Last quilt finished – I need to think about the next one. I just went through my batik collections and found a scrap bag (twelve 9″ strips) with “pinks.” Next I browsed the piles of individual batik cuts and came up with many more that could work with those original twelve.
Study In Pink
I still need a few more light pink fabrics – I’ll shop for them tomorrow. I also need to see what I have in daylight to get a better idea about which fabrics blend well and which should be pulled.
What am I thinking about doing with these?
Well, there’s Tula Pink’s “City Sampler” – a quilt constructed from a collection of 100 “sampler” blocks. Here’s one from Pinterest in grey/brown tones:another in a rainbow of colour:
(It’s a popular quilt — there are tons of images to be found), that suggest a way for me to think about my collection of pinks.
Tula Pink’s quilt consists of 100 different blocks – I don’t intend following her directions or making the blocks she suggests, although there are a number there that might get pieced as I go along. My plan is to start creating 6 1/2″ (maybe 7″) blocks, each unique, with the fabrics I have collected above — crosses, rectangles, half-square triangles, flying geese, log cabin, bordered squares… until I accumulate 63 blocks. That will give me a 7 x 9 array which, with borders, will give me a good lap-size quilt.
So, first a quest to find 2-4 more light pink batiks, then begin constructing blocks….
Lots to look forward to.
Here it is – just completed. A tiny bit wider than the original tools organizer but I was reluctant to make it narrower since I wasn’t sure how much width I was going to lose when I added in the zipper sides. Big-ish isn’t a problem, too small would have been.
So you can see the welted zipper opening on the front. What isn’t obvious is my name in the lower right – I chose the wrong colour embroidery thread! Instead of the lime green I should have used a golden orange (up close you can see the name, it just doesn’t hit you in the face).
New Exterior Case
The pattern (which I linked to yesterday – scroll down the blog entry) was helpful for dimensions and some overall construction suggestions, but because I wanted elements between outer and inner fabrics I couldn’t quilt the pieces and had to carefully think my way through construction. Not having the outer and lining fabrics on the sides not quilted was a bonus – it helped with zipper installation because I could apply the zipper to the outer fabric, then add the lining enclosing the zipper seams.
Applying the binding was a slow process – having to stitch through anywhere from 8-12 layers of fabric meant I needed to take my time although the machine handled the job perfectly well (with a new sharp universal 90 needle). In the end, I’m happy with how the binding turned out.
Here’s the interior:
Interior With Tool Pages From Original Organizer
The point of this project was to create a new case for the tools organizer – the original “pages” of pockets were fine – they just needed a new cover. Since the pattern has directions for making these pages, I may actually attempt one more – the cover is loose enough to accommodate another. What isn’t visible are the two pockets on the inside of the organizer covers – one zippered, one closed with some velcro.

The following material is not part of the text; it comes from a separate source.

Calculated properties

G0W0@r2SCAN (with r2SCAN's spin-orbit coupling added) predicts that radium hafnium oxide (Ra₂HfO₄) [I4/mmm] has a theoretical least direct gap by G0W0 with spin-orbit coupling of 5.26 eV and a theoretical excess of the least direct gap over the band gap by G0W0 with spin-orbit coupling of 0.07 eV.
G0W0@r2SCAN (with r2SCAN's spin-orbit coupling added) gives silver niobate [R3c] a theoretical least direct gap by G0W0 with spin-orbit coupling of 3.57 eV and a theoretical excess of the least direct gap over the band gap by G0W0 with spin-orbit coupling of 0.03 eV.
G0W0@r2SCAN (with r2SCAN's spin-orbit coupling added) predicts that lanthanum gallium garnet [Ia3̄d] has a theoretical least direct gap by G0W0 with spin-orbit coupling of 5.32 eV and a theoretical excess of the least direct gap over the band gap by G0W0 with spin-orbit coupling of 0.00 eV.
G0W0@r2SCAN (with r2SCAN's spin-orbit coupling added) gives Ca₃As₂O₆ [R3̄] a theoretical least direct gap by G0W0 with spin-orbit coupling of 6.01 eV and a theoretical excess of the least direct gap over the band gap by G0W0 with spin-orbit coupling of 0.23 eV.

Although I suspect many of the sewing ladies at Sew With Vision would be interested in making an organizer for themselves I have a feeling the sewing around these small round corners to apply binding is more difficult than many of them would be willing to attempt. I’ll take my organizer into the shop to show it off and ask what that the staff think.
Don’t know what’s next.
Finished this morning! I quilted both the narrow inner border and wider outer border over the weekend. That left the binding for today.
After my water aerobic class I pieced the binding fabric – six 2 1/2″ strips, joined end to end. Attached the binding to the back, then folded it over the front and stitched it in place using a decorative stitch.

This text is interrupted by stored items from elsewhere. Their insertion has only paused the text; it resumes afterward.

DFT-r2SCAN run on CaF2-type nickel disilicide, rich: Si finished: surface energy γ of the lowest-energy face in its most stable termination at the silicon-rich limit = 1.13 J m-2, work function of the most stable termination of the lowest-energy surface in the Si-rich limit = 4.63 eV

Crystal & Space group & Functional & Result \\
\hline
NiAu₂Zn₅ & I4/mmm & DFT-r2SCAN & width of hyperbolic range 0.00 eV; mean interband ε2 from 800 to 2500 nm 36 \\
Zr₂NiIr₂CuAl₂ & P4̄m2 & DFT-r2SCAN & states at the Fermi level per eV per atom of its element (Zr 4d) 0.49; states at the Fermi level per eV per atom of its element (Ni 3d) 0.17; states at the Fermi level per eV per atom of its element (Ir 5d) 0.25; states at the Fermi level per eV per atom of its element (Cu 3d) 0.22; states at the Fermi level per eV per atom of its element (Al 3p) 0.24 \\
GaAlO3 & Pna21 & DFT-r2SCAN & mean Bader charge (Ga) 2.02 e; mean Bader charge (Al) 2.58 e; mean Bader charge (O) -1.53 e \\
LaPt2GeSi & P4/nmm & DFT-r2SCAN & interband ε2 (0.5 eV) 53; interband ε2 (0.75 eV) 41; interband ε2 (1 eV) 33; interband ε2 (1.25 eV) 27; interband ε2 (1.5 eV) 19; interband ε2 (2 eV) 12 \\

Calculated properties

amorphous InGaZnO4 of low density (5.24 g/cm³), O atom (bonded to 2 In and 1 Ga at 1.81 to 2.20 Å), defect-free, quenched sample 5
functional: LAK on r2SCAN geometries
remark: such values missed their lab check; a learned potential made the glass
quadrupole coupling C_Q of ¹⁷O: 5.14 MHz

I used the same fabric I used on the back for the binding – it blended with the many grey and beige fabrics in the pieced quilt top quite nicely. The back was completed by splicing a single width of fabric and inserting a strip constructed from leftover squares from the top, and some strips of the background fabric and from the inner border. Simple, but turned out fine.

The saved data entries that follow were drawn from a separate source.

DFT results

Compound; Symmetry; System; Functional; Remark; Result; expt.
delta′-NbN; -; -; PBE; -; volume 10.9 Å³/atom; volume = 10.55 Å³/atom (diffraction)
B6Sb; R-3m, no. 166; -; PET-MAD-S 1.6+D3(BJ) (machine-learned potential); -; "elastic constant C44 132.6 GPa; Poisson's ratio (Hill average) 0.182; longitudinal speed of sound in a polycrystal 9.236 km/s; transverse speed of sound in a polycrystal 5.757 km/s; elastic Debye temperature 872.5 K"; -
Pb3CdSn2S6 (lead cadmium tin sulfide); Cmmm, no. 65; -0.75% biaxial strain in the (100) plane; PBEsol; -; calculated band gap 0.00 eV; -
WC-type VN; P-6m2, no. 187; -; LDA+SOC; doubtful; density of states within about 0.2 eV of the Fermi level 0.169 states/eV per atom; -
CePbIn2O6 (cerium lead indium oxide); R32, no. 155; -; PBE; -; energy of formation -1.86 eV/atom; -
BaSrZr2O6 (barium strontium zirconium oxide); I-42m, no. 121; -; LDA; -; calculated smallest direct gap 3.447 eV; -
MoW3 intermetallic; Ama2, no. 40; -; PBE; -; volume 16.3 Å³/atom; -
YNbO4; P21/c; -0.5% biaxial strain in the (100) plane; PBEsol; -; "longest distance from Nb to its first shell of neighbours 2.033 Å; strain normal to the (100) plane 0.433 %"; -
Calculated properties

Formula	Symmetry	Case	Functional	Remark	Energy difference ΔE with respect to the R-3m arrangement having 0% dissimilar-atom pairs [meV atom⁻¹]
rhombohedral Sc2InAl2N5	R3m	R3m-ordered, unlike-pair fraction 25%	vdW-DF-cx	doubtful: it includes the strain energy of another functional's geometry	-18.45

DFT results

* orthorhombic Cs2KGaSb2 (No. 72): r²SCAN+rVV10 principal component of the electric field gradient at the cesium site -8.39 ×10²¹ V/m², quadrupole asymmetry parameter for cesium 0.41, Cs NQCC (absolute value) 0.696 MHz, position of the highest-frequency peak in the cesium NQR spectrum 0.146 MHz, principal component of the electric field gradient at the potassium site 2.63 ×10²¹ V/m², quadrupole asymmetry parameter for potassium 0.88
* MgNiIn (Fddd): DFT (r2SCAN) principal component of the electric field gradient at the magnesium site -2.52 ×10²¹ V/m², quadrupole asymmetry parameter for magnesium 0.40, Mg NQCC (absolute value) 12.1 MHz, position of the highest-frequency peak in the magnesium NQR spectrum 3.53 MHz, principal component of the electric field gradient at the nickel site -3.22 ×10²¹ V/m², quadrupole asymmetry parameter for nickel 0.09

Now onto a project I’ve been meaning to take on for a while. I have a Pfaff sewing tools carry case that came with one of my previous embroidery machines – I’ve had it for years. It’s reached the point where the outer case is falling apart – the binding has worn through on all the edges. So while the inner “pages” with zippered see-through vinyl compartments are still fine, it’s time make a new outer case.
I came across a pattern for a sewing tools organizer like the one I have.
Pattern for Sewing Tools Organizer
I bought some bright batik for the outside and a muted blue for the lining. I’ve spent the evening doing the prep work – I’m not exactly following instructions – I’ve added a welted zippered pocket to the front of the case, as well as a pocket on the inside of the front, and another zippered pocket on the inside of the back. The instructions recommend quilting the outside and lining fabrics but in order to put the zippered pockets into the outside and inside of the case that wouldn’t work. So instead, I’ve used a rather stiff fusible interfacing on the back of the outside fabric and a layer of quilt batting with the lining. When it comes to sewing the elements together I will have eight layers of fabric to stitch but it looks as if my new Pfaff Creative Icon will be up to the task – I will just sew more slowly than I normally would.
I have a basket of socks beside my chair all in need of repair – the heels are worn (some worn through, hopefully the holes are still small enough that a heel replacement will do). The pair below, however, is a left over from the previous batch of repairs – put aside because they needed more than a heel replaced – the back of the leg was also worn through to the point that I knew I’d have to cut it off and reknit part of the leg – a rebuild, not a repair.
I decided to work on them after I’d calculated the time it would take to rebuild the socks – about 7-8 hours compared to 25 hours to knit a new pair.
Before / After
This is the before and after – the before sock has already been set up with stitches picked up on the leg and across the instep. Next steps are to cut close to the carrying thread, pick away the extra rows to get to the stitches on the thread, pick up stitches on the leg, extend the leg, create a heel, and then the difficult/tedious part – grafting back the foot. It’s worth saving the foot beyond the instep because it still has lots of body.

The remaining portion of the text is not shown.